Source: The Standard    Author: Timothy Chui    07/04/2008

Subject Concerned: Government   Opinion   Airlines   Aviation Fuel   

An academic has described the Hong Kong Civil Aviation Department's (CAD) method of setting fuel surcharges in its bi-monthly reviews as a "black box", an enigma to even the most astute outside observers.

Aviation policy and research center associate director Law Cheung-kwok of the Chinese University of Hong Kong also called for more transparency and flexibility in the territory's mechanism for pegging fuel subsidies. "We really don't know what kind of parameters are used by the government," he said.

But according to the CAD, changes in aviation fuel prices and justifications provided by airlines as well as other factors are considered.

Law said reducing the bi-monthly application time to every month would allow greater flexibility for airlines struggling with record setting oil prices to strike better balances with operating costs.

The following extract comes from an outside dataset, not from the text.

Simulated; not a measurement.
{"formula": "Sc6Sn2N", "space_group": "Fm-3m", "property": "relaxed structure and formation energy", "method": {"name": "r²SCAN", "program": "dft", "known_error": "On alloys and other crystals with few anions or none in our tests, it missed measured formation enthalpies by 0.05 eV per atom and volumes by 1.5% on average. Its competing phases and elements may have used any of our builds. Put on one zero, their energies agreed within 0.13 meV per atom in nine of ten, but about one magnetic run in fifty ended in another state."}, "notes": ["A learned potential took the relaxation's first steps, and DFT finished it. No distortion of lower symmetry was looked for, except any that an order of spins or orbitals brings, so the crystal may be unstable against one.", "The hull is built from a list of measured and predicted phases of these elements, in the same method. Most of those were relaxed by a learned potential and then loosely by DFT, which in a few left the potential's cell as it was.", "In our tests the cohesive energies of 22 transition metals missed by 0.4 eV per atom on average, and a compound carries its elements' errors in proportion.", "The states at the Fermi level are averaged over about 0.1 eV.", "The formation energy is relative to hcp Sc (ferromagnetic in r²SCAN, unlike the real metal; the moments lower that metal by about 40 meV per Sc atom), grey Sn and N₂ molecules.", "Our list of phases has no other structure of this formula, so none was compared.", "r²SCAN can give a metal moments that are too large, or that the real one lacks, and can choose the wrong order."], "structure": {"cell": {"a": 8.978}, "sites": [["Sc", "24e", 0.2485, 0, 0], ["Sn", "8c", 0.25, 0.25, 0.25], ["N", "4a", 0, 0, 0]], "relaxed_in": "r²SCAN", "before_relaxation": {"source": "a calculated one from the Alexandria database", "space_group": "Fm-3m", "cell": {"a": 9.001}, "sites": [["Sc", "24e", 0.2451, 0, 0], ["Sn", "8c", 0.25, 0.25, 0.25], ["N", "4a", 0, 0, 0]]}}, "values": {"formation_energy_eV_per_atom": -0.91, "energy_above_hull_meV_per_atom": 35, "cohesive_energy_eV_per_atom": 4.85, "band_gap_eV": 0.0, "states_at_fermi_level_per_eV_per_atom": 0.61, "unenhanced_sommerfeld_coefficient_mJ_per_K2_per_mol_of_atoms": 1.44, "density_g_per_cm3": 4.78, "volume_Å3_per_atom": 20.1, "magnetic_order": "ferromagnetic", "kind_of_order_is_decided_in_this_method": true, "net_moment_μB_per_formula_unit": 4.43, "dimensions_of_bonding": 3, "is_polar": false, "nearest_neighbours_Å": {"Sc–N": 2.23, "Sc–Sn": 3.17}, "neighbours": {"Sc": "1 N at 2.23 Å, 8 Sc (4 at 3.16 and 4 at 3.19 Å) and 4 Sn at 3.17 Å", "Sn": "12 Sc at 3.17 Å [cuboctahedron]", "N": "6 Sc at 2.23 Å [NSc₆ octahedron]"}, "lowest_mixture_of_other_formulas": [{"formula": "Sc3SnN", "space_group": "Pm-3m", "share_of_atoms": 0.556, "formation_energy_eV_per_atom": -1.293, "structure_is_from": "OQMD"}, {"formula": "Sc3Sn", "space_group": "P6_3/mmc", "share_of_atoms": 0.444, "formation_energy_eV_per_atom": -0.509, "structure_is_from": "the Materials Project"}], "energy_above_that_mixture_meV_per_atom": 35}, "notes_on_the_results": {"notes": ["Its bands and formation energy have no values with spin–orbit coupling, since the further runs for that didn't find the crystal's magnetic state again. Those runs have no gap, with the coupling or without it."]}, "run_times": {"relaxation_and_ground_state": ["The learned potential PET-MAD, first guess at the structure, which DFT may not use (9 atoms): 15 s on 4 vCPUs (AMD EPYC).", "r²SCAN single point, 8 runs (9 atoms): from 6 s (6×6×6 k-mesh, light settings) to 23 s (6×6×6 k-mesh, spin-polarised, light settings) on 4 vCPUs (AMD EPYC), summing to 1.9 min.", "r²SCAN single point, 6 runs (18 atoms, spin-polarised): from 8 s (108 k-points, light settings) to 20 s (256 k-points) on 16 vCPUs (AMD EPYC), summing to 70 s.", "r²SCAN relaxation, 2 runs (spin-polarised): 10 s (9 atoms, 6×6×6 k-mesh, 4 steps) and 18 s (18 atoms, 108 k-points, 5 steps) on 16 vCPUs (AMD EPYC).", "r²SCAN relaxation (9 atoms, 6×6×6 k-mesh, 5 steps): 10 s on 4 vCPUs (AMD EPYC).", "r²SCAN single point with band energies (9 atoms, 8×8×8 k-mesh, bands at 68 k-points, spin-polarised): 12 s on 16 vCPUs (AMD EPYC).", "r²SCAN single point with density of states (9 atoms, 5×5×5 k-mesh, 10×10×10 k-mesh for the density of states, spin-polarised): 19 s on 4 vCPUs (AMD EPYC).", "r²SCAN+SOC single point with density of states (9 atoms, 5×5×5 k-mesh, 10×10×10 k-mesh for the density of states): 28 s on 16 vCPUs (AMD EPYC).", "Together these used 47 vCPU-minutes."]}}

The current fuel surcharge agreement between the CAD and the carriers is set to expire on July 31.

With 20 airlines having gone under in the first half, the International Air Transport Association (IATA) said projections for the rest of the year are equally grim.

Among the early victims is the territory's own Oasis Hong Kong Airlines.

With the industry's global fuel costs set at US$176 billion (HK$1.37 trillion) based on US$106.50 a barrel, crude's breakthrough price of US$146 a barrel on July 3 would put the annual costs closer to US$242 billion.

"For every dollar the price of fuel increases, our costs go up by US$1.6 billion," IATA director general Giovanni Bisignani said.

With conservative projections of US$2.3-US$ 6.1 billion in net losses for the year, the international body is calling for lifting restrictions on cross-border consolidation and restructuring to ease pressures.

The IATA's June financial forecast said rising jet fuel prices coupled with a sharp downturn in business travel and falling US consumer confidence meant breaking even this year would be a rarity.